Middle Leadership Development for the Alpha Plus Group of schools
Leadership training for pastoral and curriculum middle leaders.
12 July 2019
The UCL Centre for Educational Leadership began a relationship with the Alpha Plus Group (APG) in 2017. A family of 19 independent schools, mainly clustered around London and Cambridge, span a whole range of ages, from pre-preparatory to sixth form. APG approached the UCL Centre for Educational Leadership because of its reputation for co-designing development programmes with clients and because of the research base that can be drawn upon at the IOE.
13 pastoral leaders from 7 APG schools and 6 curriculum middle leaders from 4 schools were recruited for the project.
Whether newly appointed in their roles or fairly experienced, they expressed the challenges they faced: tough conversations with colleagues and parents; making their teams cohere; communicating in busy environments; and reacting to events rather than shaping them.
Middle leaders frequently arrive in their roles with little prior experience or training. Typically, they are strong teachers with good command of their own classrooms; often they are already respected in their staffroom. But they receive little guidance in holding others to account or in how to get the most from their teams.
Consequently, middle leaders often report that they feel little sense of agency, that they merely get to enact policies and wishes of the leaders above them. Pastoral and curriculum middle leaders have distinct roles in schools: our programmes catered to these distinctions while also focusing on the aspects which are common.
The pastoral leaders experienced a two-day programme in October and November, with a follow-up in March. Their sessions covered teamwork and pastoral leadership; managing yourself as a pastoral leader; coaching others and active listening; managing challenging pastoral conversations; working strategically; using data to promote excellent pastoral outcomes.
Organisational change theories, principles of coaching from Whitford and Egan, and approaches to tough conversations suggested by Block and Scott were frequently called upon.
The curriculum leaders followed a four-day programme spread over the academic year, and completed a Leadership for Change project in their school. This, alongside a reflective portfolio, helped them to connect their learning in the sessions with their roles in school. Their programme covered the differences between leadership and management, enacting change, and gaining improvements in teaching through lesson observation, coaching and appraisal.
Inspired by Nancy Love’s work, an activity modelling ‘hosting a data conversation’ was staged. This programme ended with a presentation of posters, encapsulating the differences they made through their leadership for change projects.
The curriculum leaders implemented changes in their schools with immediate impact. They spanned a diverse range: a wrap-around morning clubs programme; flipped teaching for year 4 and 5 Maths; raising awareness of mental health among students and staff; a revision of behaviour management; tracking progress in history in year 2; a scholarship programme for KS2 MFL pupils.
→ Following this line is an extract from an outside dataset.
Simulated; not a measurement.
{"formula": "Y5AgSi2", "space_group": "I4/mcm", "property": "Bader charges", "method": {"name": "r²SCAN, with Bader's analysis of the density", "program": "our DFT code", "known_error": "In our tests on over 100 crystals, our DFT code's and VASP's mean charges of an element differed by 0.01 e in the median, and by about 0.3 e at most, in perchlorates, where our DFT code's match a calculation with all the electrons."}, "notes": ["A Bader charge is not an oxidation state: in a salt it's usually smaller, and in an alloy it also counts how the atoms share the space.", "Our own script averages the atoms' charges, and gives any maximum of the density on a bond between two like atoms of a non-metal or metalloid to those atoms.", "Electrons between the atoms, as in an electride, count as an atom's unless the density has a maximum there."], "values": {"mean_charges_e": {"Y": 1.38, "Ag": -2.64, "Si": -2.12}, "mean_basin_volumes_Å3": {"Y": 19.6, "Ag": 43.2, "Si": 30.8}}, "structure": {"cell": {"a": 7.505, "c": 14.39}, "sites": [["Y", "4c", 0, 0, 0], ["Y", "16l", 0.1715, 0.6715, 0.1405], ["Ag", "4a", 0, 0, 0.25], ["Si", "8h", 0.3775, 0.8775, 0]], "relaxed_in": "r²SCAN", "starting_structure": "a calculated one from the Alexandria database"}, "ground_state": {"method": "r²SCAN", "program": "our DFT code", "energy_above_hull_meV_per_atom": 35, "magnetic_order": "none"}, "run_times": {"this_property": ["Our DFT code, r²SCAN single point with Bader charges (16 atoms, 245 k-points): 39 s on 4 vCPUs (AMD EPYC)."]}}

Across every programme aim, these middle leaders expressed a marked improvement in their confidence levels. Apart from enjoying the facilitation and the opportunity to work together, they gained skills in implementing new initiatives, they found themselves using the coaching and difficult conversation approaches with their colleagues, and they learned about principles of appraisal which will be useful in the next stages of their careers.
Chart showing raised confidence among curriculum leaders after programme:
The confidence of the pastoral leaders also improved across all programme areas, even among those with rich previous experience. One participant’s experience was typical for many: ‘[I have] more confidence in how to have difficult conversations, understanding the importance of thinking about the other person’s perspective before a challenging conversation. [There were] lots of strategies on how to better manage my time. [I have] much more confidence in how to better lead my pastoral team.’ Many said that they were managing their time, and that of their colleagues, differently, e.g. ‘allowing tutors to be tutors, not shelf-stackers.’ Another said that he was ‘thinking more about why I do things and the impact they have, rather than just doing.’
Chart showing raised confidence among pastoral leaders after programme:
Both middle leader programmes understand that leaders act through colleagues, that it is a collaborative endeavour for team-builders rather than heroes. As one said: ‘It's teamwork. What works well in the classroom should work well for leadership too.’